Berger’s Barn Studio

Berger-Putnam Studio

A prominent fine art and portrait photographer in Portland who won many awards in international exhibitions. He won a gold medal at the 1915 Worlds Fair for his photography. Around 1918 he opened a prestigious portrait studio that was active until around 1940.

His father owned a well established wall paper and painting business. Henry, Jr. worked at the family business and at the same time was an avid amateur photographer. He joined the Oregon Camera Club on May 13, 1902. His print “An Oregon Wild Duck Lake” was selected as one of the 400 best prints in an international exhibition around 1903. In 1905 he won the silver cup (first prize for landscape) in the Oregon Camera Club exhibit at the Portland Art Museum for “A Woodland Path,” and the Oregonian published one of his marine views “In Portland Harbor.” In 1909 he was elected to the board of directors of the OCC. Writing about Berger’s prints in the 1909 exhibition, the Oregonian remarked “’The Picture Hat’ depicted a lady’s head crowned with a handsome picture hat and holding her muff. As an artistic creation it carried out Ruskin’s idea to the letter.” At that exhibition he also showed a moonlight photograph, a pinhole lens print, and marine studies. Berger’s photographs often hung at German exhibitions, and he won medals at Budapest in 1910 and Dresden in 1911. In 1913 he was elected president of the Oregon Camera Club. In 1915 he won one of the two gold medals awarded by the jury at the international photographic exhibit at the Panama-Pacific Exposition in San Francisco, for a print titled “The City” (the gold medal was first place in landscape, and third prize in all categories. The original print of this is now in the Portland Art Museum.).

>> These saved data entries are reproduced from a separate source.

Computed values

[vdW-DF3-opt2] CsSbS2 (P2_1/c, no. 14): lattice constant a = 7.504 Å, lattice constant b = 9.728 Å, lattice constant c = 7.158 Å, cell angle β = 102.38 degrees [measured: a = 7.715, c = 7.059 Å (structure determination, on the paper's own axes)]
[r²SCAN+rVV10] β-Ag2Te (P21/c): lattice constant a = 7.961 Å, lattice constant b = 4.444 Å, lattice constant c = 9.039 Å, cell angle β = 122.42 degrees [measured: a = 8.162, b = 4.467, c = 8.973 Å (monoclinic beta phase, P21/c setting, on the paper's own axes)]
[vdW-DF2] CdI2-type TiCl2 (P-3m1) (remark: it relaxed far from the starting structure): lattice constant a = 3.707 Å, lattice constant c = 5.973 Å [measured: a = 3.561, c = 5.875 Å]
[r²SCAN-L] CrF3 (chromium(III) fluoride) (R-3c, no. 167): lattice constant a = 4.970 Å, lattice constant c = 13.254 Å [measured: a = 4.98, c = 13.22 Å (trigonal)]
[HSE06] AuTeI (P2_1/c, no. 14): lattice constant a = 8.034 Å, lattice constant b = 7.823 Å, lattice constant c = 7.308 Å, cell angle β = 106.68 degrees [measured: a = 7.313, b = 7.624, c = 7.255 Å (crystal structure determination, on the paper's own axes)]
[optB86b-vdW] rhombohedral antimony telluride (R-3m, no. 166): lattice constant a = 4.312 Å, lattice constant c = 30.369 Å [measured: a = 4.25, c = 30.4 Å (tellurantimony, tellurobismuthite type)]
[PBE] cubic CsPbCl3 (Pm-3m): lattice constant a = 5.735 Å [measured: a = 5.605 Å (perovskite, high-temperature form, above 47 C)]
[BLYP] Pd3Gd (Pm-3m, no. 221): lattice constant a = 4.233 Å [measured: a = 4.085 Å (304 K, X-ray diffraction)]
[revTPSS] MnGeP2 (I-42d): lattice constant a = 5.543 Å, lattice constant c = 10.464 Å
[PBE] pyrite-type osmium disulfide (Pa-3, no. 205): lattice constant a = 5.664 Å [measured: a = 5.63 Å (C2 (pyrite type), diffraction)]
[PBE0] AuCdCsS2 (Cmme, no. 67): lattice constant a = 6.767 Å, lattice constant b = 14.192 Å, lattice constant c = 6.151 Å [measured: a = 6.583, b = 14.055, c = 6.037 Å (diffraction, on the paper's own axes)]
[vdW-DF-cx] Ca2Ge (dicalcium germanide) (Pnma, no. 62): lattice constant a = 7.508 Å, lattice constant b = 4.813 Å, lattice constant c = 8.952 Å [measured: a = 7.734, b = 4.834, c = 9.069 Å (diffraction, on the paper's own axes)]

He then moved to New York to work in color photography studio. He next spent a year in Montana doing motion picture photography of Crow Indians. He returned to Portland around 1918 and opened his portrait studio at 408 Washington (between 10th & 11th SW in room 205 of the Blue Mouse Theater building.) The clients of the portrait business included a high number of artists, dancers, actors, authors, musicians, sculptors and socially prominent individuals including Mayor George Baker.

Berger was frequently a judge at photography exhibitions. In 1929, Edward Weston sent five of his prints to Portland’s International Salon of photography. This was the same year that Weston’s first book was published, containing his famous pepper photographs. This oerve established Weston as one of the most important photographers of the twentieth century, and the prints submitted to Portland included some of the best. The prints were rejected by all of the judges except Berger, who wrote they were “five outstanding prints of the exhibition.” The prints were not hung, and Weston’s disappointment from Portland and Berkley made him stop sending prints to photography salons.

The Berger Studio moved around 1927 to 293 Broadway (between Jefferson & Columbia,) and again around 1929 to 345 Salmon (renumbered 715, between Broadway & Park.) Henry Berger was enthusiastic about photography until illness forced his retirement. Berger died December 9, 1939 in Portland. His studio was assumed by its long-time employees Clyde & Helen Putman. Henry Berger’s son Ben worked at the studio during the early 1930s and moved to New York in the late 1930s.